European stocks fell in the opening minutes of trade as investors considered the "sequester" talks in US and disappointing China manufacturing PMI.
The FTSEurofirst 300 index, tracking the region's blue-chip stocks, eased 0.1 percent to 1,170.13.
The UK's FTSE 100 and Germany's DAX fell 0.1 percent each. Spain's IBEX and France's CAC-40 both fell 0.3 percent.
Italy's FTSE MIB dropped 0.5 percent as well.
The single currency showed modest strength against the dollar, trading at about $1.30.
Investors are keeping a close watch on the spending cuts talks in Washington with a final deal looking increasingly doubtful. Known as the "sequester", the massive budget cuts which, it is feared, will hurt the global economy, are set to come into effect on 1 March.
The International Monetary Fund has warned of the global significance of the spending cuts, adding that it would probably slash 0.5 percent from its current US growth forecast of 2 percent for 2013. Obama himself has warned lawmakers that the "sequester" could damage the economy and hurt the middle-class.
European traders are also awaiting the eurozone Purchasing Managers Index (PMI) manufacturing data, set for release earlier in the day. Other data expected during the day includes eurozone inflation and employment rates.
Asian markets had ended mixed earlier, after twin sets of Chinese manufacturing data indicated slower growth in February.
Japan's benchmark Nikkei index gained 0.4 percent to 11606.38 while South Korea's KOSPI added 1.12 percent to 2026.49.
In China, the Shanghai Composite Index eased 0.26 percent to 2359.51. Hong Kong's Hang Seng was down 0.43 percent to 22921.28 towards close. Australia's S&P/ASX 200 fell 0.35 percent to 5086.10.
Investor sentiment across the region dampened after official and private sector data showed that China's manufacturing sector grew at a slower pace in February. Data released by the National Bureau of Statistics and the China Federation of Logistics and Purchasing showed that the official PMI fell to 50.1 in February, down 0.3 points from the previous month.
HSBC's final reading of China's PMI also disappointed, with the index dropping to 50.4 from the 52.3 reading recorded in January.
The data reiterates the issues that China's incoming government will face once it takes office this month.
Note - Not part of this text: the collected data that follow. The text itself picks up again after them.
Cs2P2MnSe6 [No. 14], As-on-Se substitution (site 2 of 3), doped with 8.33% arsenic by PBEsol+DMFT → maximum dynamically screened moment of a d shell in the paramagnetic state 4.815 μB, maximum short-time (τ = 0) d-shell moment 4.834 μB
RhTi2 [No. 139], Au-on-Ti substitution, on 1 of 18 sublattice sites by PBEsol → N(E) within ~0.4 eV of E_F 0.795 states/eV per atom
SnZnCu2S4 [No. 112], Ge-on-Sn substitution, on 1 of 4 sublattice sites by PBEsol → substitutional energy 0.07 eV
Pd2BiTe3 [P-3m1], P substituting for Te, 1 in 18 by r²SCAN → N(E) within ~0.4 eV of E_F 0.459 states/eV per atom
TiV2O5 [No. 63], (001)-oriented surface, 14.6 Å thick by r²SCAN → surface energy per unit area 1.19 J/m²
Cu2CaSr2 [No. 127], neutral Cu vacancy, 30-site supercell by HSE06 → N(E) within ~0.4 eV of E_F 0.564 states/eV per atom
brookite TiO2, (010)-oriented surface, 9.2 Å thick by HSE06 → CBM depth below vacuum 4.81 eV; vs experiment: TiO2 (phase not stated): electron affinity = 4.1 eV
ZnAg2F5 [No. 63], (110)-oriented surface, 8.0 Å thick by HISS → calculated smallest direct gap 0.241 eV
Y3C2 [No. 166], (11-20)-oriented surface, 3.6 Å thick by r2SCAN+SOC → surface energy per unit area 1.22 J/m²
MgBaF4 [No. 36], (010)-oriented surface, 14.6 Å thick by PBEsol → IP 8.03 eV
kyanite (Al2SiO5) [No. 2], Ru-on-Al substitution (site 1 of 4), on 1 of 8 sublattice sites by BLYP (remark: doubtful) → calculated largest spacing between adjacent energy levels near the Fermi level 1.887 eV; vs experiment: undoped Al2SiO5 (kyanite, P-1): band gap = 9.4 eV (300 K, normal-incidence specular reflectance)
ZrYGe [No. 129], (100)-oriented surface, 4.1 Å thick by PET-MAD-S 1.6 (machine-learned potential) → surface energy per unit area 1.50 J/m²
Co3Si [No. 194], Sb-on-Co substitution, on 1 of 18 sublattice sites by HSE06 → N(E) within ~0.4 eV of E_F 0.419 states/eV per atom
Cd3Hg2ZnS6 [P3m1], I substituting for S (next to 4 Cd), 1 in 18 by r²SCAN → lattice parameter along the a axis 4.160 Å, cell parameter along the c axis 20.42 Å, mean dopant–neighbour distance over the 4 closest atoms 3.014 Å, per-atom volume change ΔV/V_0 3.605 %
Ti2LaKO6 [No. 44], P-on-O substitution (site 2 of 3), on 1 of 24 sublattice sites by r2SCAN+D3(BJ)-ATM → total spin magnetic moment of the cell 1 μB, largest atomic spin magnetic moment 0.472 μB
Ni5Ta2 [No. 15], neutral Ni vacancy (11-fold site), Ni-rich limit, 28-atom supercell by PBEsol → formation energy E_f 1.87 eV
Co8NbMg3 [No. 156], neutral Mg vacancy (next to 12 Co, 1 Mg and 3 Nb), 36-site supercell by r²SCAN → average nearest-neighbor outward relaxation at the defect site -0.035 Å, maximum displacement of a host atom from its unrelaxed position 0.187 Å
Cr2HgSe4 [No. 141], Al-on-Hg substitution, on 1 of 4 sublattice sites by r²SCAN → lattice parameter along the a axis 7.626 Å, cell parameter along the c axis 10.80 Å, mean dopant–neighbour distance over the 4 closest atoms 2.442 Å, per-atom volume change ΔV/V_0 -1.071 %
Cd3BeTe4 [No. 121], (100)-oriented surface, 9.4 Å thick by HSEsol → CBM depth below vacuum 4.57 eV
SnCo3Ta2, (10-10) surface slab, about 13 Å thick, orientation given in the ordered crystal's axes, with iridium in place of the outermost cobalt by HSE06 → WF 4.85 eV
Ti2PtNiGe2 [Pm], neutral Ge vacancy (site 4 of 8), 48-atom cell by HISS → calculated largest spacing between adjacent energy levels near the Fermi level 0.213 eV, calculated energy of the lowest unoccupied state relative to the highest occupied state 0.088 eV
ordered Mg0.5Hg0.5S [No. 8] by LDA (remark: doubtful: it includes the strain energy of another functional's geometry) → ΔH_f -0.87 eV/atom
ZrZn3 [Pm-3m], neutral Zn-on-Zr antisite, 32-atom cell, Zr-rich by r²SCAN → formation energy E_f 2.34 eV
MoNb7 [No. 139], (100)-oriented surface, 11.5 Å thick by optB88-vdW → WF 4.21 eV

It also places pressure on the People's Bank of China (PBOC) to refrain from tightening the monetary policy, despite inflationary concerns.
But analysts point out that the data does not point to a weakness in China's overall outlook as the supportive policies and improving global conditions could aid growth.
"The above-50 reading of the PMI still indicates that the economy is on an expansion mode," said China economists at ANZ after the official PMI release.
"In our view, even though headwinds remain, China's GDP growth will still likely come in around 8 percent in Q1, supported by faster investment growth in western and central Chinese provinces due to the renewed urbanisation drive".
Japanese indicators released during the day also remained weak. Consumer prices in the world's third largest economy fell for the third succesive month in January, underlining the country's stubborn deflation levels.
The weak figures come after the Bank of Japan doubled its inflation targets in January and took up open-ended asset purchase programmes.